- Task brief: Your answer should be only the lines below from the one with "YNiAl2 (Pnma) by" to the one with "YNbAl4 (F-43m) by", repeated exactly, ends included.

- Listed entries:
Calculated properties

At the PET-OMat-S+D3(BJ) (machine-learned potential) level, ScInS3 in P21/m (+0.75% uniaxial strain along [010]) shows a lowest ω_opt(Γ) (< 0 if imaginary) of 29.99 cm⁻¹.
According to PET-MAD-S 1.6 (machine-learned potential), TaPdGe in P63mc, hexagonal has a Voigt–Reuss–Hill shear modulus of 38.11 GPa, a polycrystalline Young's modulus (Hill) of 106.2 GPa, an elastic stiffness coefficient c11 of 234.3 GPa, an elastic stiffness coefficient c12 of 155.2 GPa, an elastic stiffness coefficient c13 of 143.9 GPa and an elastic stiffness coefficient c33 of 169.2 GPa.
According to PET-OMat-S (machine-learned potential), PdWP2 in P63/mmc, hexagonal has an elastic stiffness coefficient c44 of 77.72 GPa, a Poisson's ratio (Hill) of 0.334, an isotropic aggregate VP of 5.120 km s⁻¹, a transverse wave speed cT in a polycrystalline solid of 2.556 km s⁻¹ and an elastic-constant Debye temperature TD of 343.2 K.
At the PBEsol level, LiAgSe in Cmme shows a calculated VBM–CBM gap of 1.56 eV.
At the rMS-RPBEl level, D022 TiAl3 in I4/mmm, tetragonal shows an average DOS within approximately ±0.2 eV of the Fermi level of 0.436 states/eV per atom and an average Fermi velocity of 4.732 10⁵ m/s.
When BeSO4 (I-4) is measured, the volume is 11.59 Å³/atom (diffraction). At the PET-MAD-S 1.6 (machine-learned potential) level, BeSO4 in I-4 shows an average volume per atom of 11.6 Å3/atom.
At the PBEsol level, GaAl2P2Sb in I-4m2, tetragonal (pressurized to 2 GPa) shows a lowest ω_opt(Γ) (< 0 if imaginary) of 67.03 cm⁻¹, a direction-averaged lattice contribution to the thermal conductivity at 300 K of 21.83 W/m-K, a 300 K lattice thermal conductivity (LTC) transverse to the c axis of 25.48 W/m-K and a κl,avg (300 K, no isotope scattering) of 22.32 W/m-K.
At the PET-OMat-S (machine-learned potential) level, BaPt4Mg in F-43m shows a Voigt–Reuss–Hill shear modulus of 15.56 GPa, a polycrystalline Young's modulus (Hill) of 44.76 GPa, an elastic stiffness coefficient c11 of 159.5 GPa, an elastic stiffness coefficient c12 of 100.9 GPa, an elastic stiffness coefficient c44 of 9.90 GPa and a Poisson's ratio (Hill) of 0.438.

Calculated properties

Al4W2Ca (I4/mmm, tetragonal) by r2SCAN -> compression modulus 138 GPa
GaLaSi (I41md, tetragonal) by r2SCAN -> free-carrier plasma frequency 2.35 eV, rms electron group velocity at EF 4.18 ×10⁵ m/s, ρ0λ product 41.6 ×10⁻¹⁶ Ω m², minimum unscreened plasma frequency 2.26 eV, highest plasma frequency ωp in any direction 2.39 eV, resistivity scaling figure of merit ρλ for the best axis 39.2 ×10⁻¹⁶ Ω m²
C13H22O4 (P-1, triclinic) by r2SCAN + spin-orbit coupling -> spin splitting of the valence band 0.00 meV, spin-splitting parameter α of the valence band 0.00 eV Å, SOC-induced conduction-band spin splitting 0.00 meV, spin-splitting parameter α of the conduction band 0.00 eV Å
IrY4Te2S (P2/m, monoclinic) by r2SCAN+rVV10 -> ρλ along the worst axis 30.9 ×10⁻¹⁶ Ω m²
YNiAl2 (Pnma) by r2SCAN -> ⟨V_Bader⟩(Y) 16.0 Å3, ⟨V_Bader⟩(Ni) 26.6 Å3, ⟨V_Bader⟩(Al) 14.0 Å3
YNbAl4 (F-43m) by r2SCAN -> reflectance at a wavelength of 450 nm 54 %, reflectance at a wavelength of 550 nm 57 %, reflectance at a wavelength of 633 nm 56 %, reflectance at a wavelength of 650 nm 57 %
Y4SrSe5 (C2/m, monoclinic) by r2SCAN+rVV10 -> formation energy from the elements -2.09 eV/atom
AgLuSrS3 (C2/m, monoclinic) by r2SCAN -> electron effective mass along b 0.34 m_0, electron effective mass along the c axis 0.36 m_0, effective electron mass along a* 1.0 m_0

{"compound": "TlSe-type InGaTe₂", "method": "r2SCAN with spin–orbit coupling", "remark": "The undoped crystal's own electrons and holes change the coefficient by 10 μV/K or more up to 10²⁰ per cm³ at 300 K, up to 10²⁰ at 600 K and up to 10²⁰ at 900 K, and the second set's often at heavier doping and lower temperature too. Those values, of which some even have their sign reversed, hang on the overlap, and on giving electrons and holes the same relaxation time. r2SCAN can close a real gap. HSE06 gives these bands a gap of 0.05 eV", "undoped conductivity over relaxation time (a, 300 K) [×10¹⁸ per Ω m s]": 5.5, "undoped conductivity over relaxation time (a, 600 K) [×10¹⁸ per Ω m s]": 11, "undoped conductivity over relaxation time (a, 900 K) [×10¹⁸ per Ω m s]": 16, "undoped conductivity over relaxation time (c, 300 K) [×10¹⁸ per Ω m s]": 2.5, "undoped conductivity over relaxation time (c, 600 K) [×10¹⁸ per Ω m s]": 5.0, "undoped conductivity over relaxation time (c, 900 K) [×10¹⁸ per Ω m s]": 8.5}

First-principles data

- gas-phase dissociative ionization e⁻ + RuCp(CO)2 → Ru(CO)2⁺ + Cp + 2 e⁻: PBE0-D3(BJ)//ωB97X-D3(BJ) (remark: not checked against measurements) thermodynamic threshold energy at 0 K 11.51 eV
- the gas-phase dissociative electron attachment e⁻ + CF3COF → CF3CO⁻ + F, parent molecule: trifluoroacetyl fluoride: r²SCAN-D4//ωB97X-D3(BJ) (remark: not checked against measurements) thermodynamic threshold energy at 0 K 3.71 eV
- the gas-phase dissociative electron attachment e⁻ + HfCl2Br2 → HfClBr2⁻ + Cl: CCSD(T)//ωB97X-D3(BJ) (remark: not checked against measurements) thermodynamic threshold energy at 0 K 3.71 eV
- I⁺ fragment ion production via e⁻ + CHF₂I → CHF₂ + I⁺ + 2e⁻ in the gas phase: CCSD(T)//ωB97X-D3(BJ) thermodynamic threshold energy at 0 K 12.45 eV
- gas-phase dissociative electron attachment e⁻ + ZrCp2Cl → ZrCp2 + Cl⁻: PBE0-D3(BJ)//ωB97X-D3(BJ) (remark: not checked against measurements) thermodynamic threshold energy at 0 K 1.64 eV
- gas-phase dissociative ionization e⁻ + Mo(EtCp)(CO)2(NO) → Mo(EtCp)(CO)2⁺ (rearranged) + NO + 2 e⁻: B2GP-PLYP-D3(BJ)//ωB97X-D3(BJ) (remark: not checked against measurements; a ground state's spin is unsure) thermodynamic threshold energy at 0 K 10.67 eV
- the gas-phase dissociative electron attachment e⁻ + guan → CH3CHNC(N(CH3)2)NCH(CH3)2⁻ + CH3, parent molecule: the neutral radical of the N,N'-diisopropyl-2-dimethylamidoguanidinato ligand: ωB97M-V//ωB97X-D3(BJ) (remark: not checked against measurements) thermodynamic threshold energy at 0 K 1.02 eV
- reaction Sb(CF₃)(g) + e⁻ → Sb⁺(g) + CF₃(g) + 2e⁻: ωB97M-V//ωB97X-D3(BJ) (remark: not checked against measurements; an atom's spin-orbit lowering may be too small) thermodynamic threshold energy at 0 K 10.71 eV
- gas-phase dissociative electron attachment e⁻ + In(allyl)Me2 → InMe2 + allyl⁻: CCSD(T)//ωB97X-D3(BJ) (remark: not checked against measurements) thermodynamic threshold energy at 0 K 1.67 eV
- gas-phase dissociative ionization e⁻ + GeMe2(SiH3) → GeMe2 + SiH3⁺ + 2 e⁻: ωB97M-V//ωB97X-D3(BJ) (remark: not checked against measurements; a structure keeps a stray imaginary mode) thermodynamic threshold energy at 0 K 9.84 eV
- gas-phase dissociative ionization e⁻ + WCl5(NHMe) → WCl5 + NHMe⁺ (rearranged) + 2 e⁻: ωB97M-V//ωB97X-D3(BJ) (remark: not checked against measurements; far from the other functionals) thermodynamic threshold energy at 0 K 7.98 eV
- electron-induced heterolytic cleavage BFI₂ → BFI⁺ + I⁻ in the gas phase: PBE0-D3(BJ)//ωB97X-D3(BJ) (remark: not checked against measurements) thermodynamic threshold energy at 0 K 7.93 eV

- Task response:
YNiAl2 (Pnma) by r2SCAN -> ⟨V_Bader⟩(Y) 16.0 Å3, ⟨V_Bader⟩(Ni) 26.6 Å3, ⟨V_Bader⟩(Al) 14.0 Å3
YNbAl4 (F-43m) by r2SCAN -> reflectance at a wavelength of 450 nm 54 %, reflectance at a wavelength of 550 nm 57 %, reflectance at a wavelength of 633 nm 56 %, reflectance at a wavelength of 650 nm 57 %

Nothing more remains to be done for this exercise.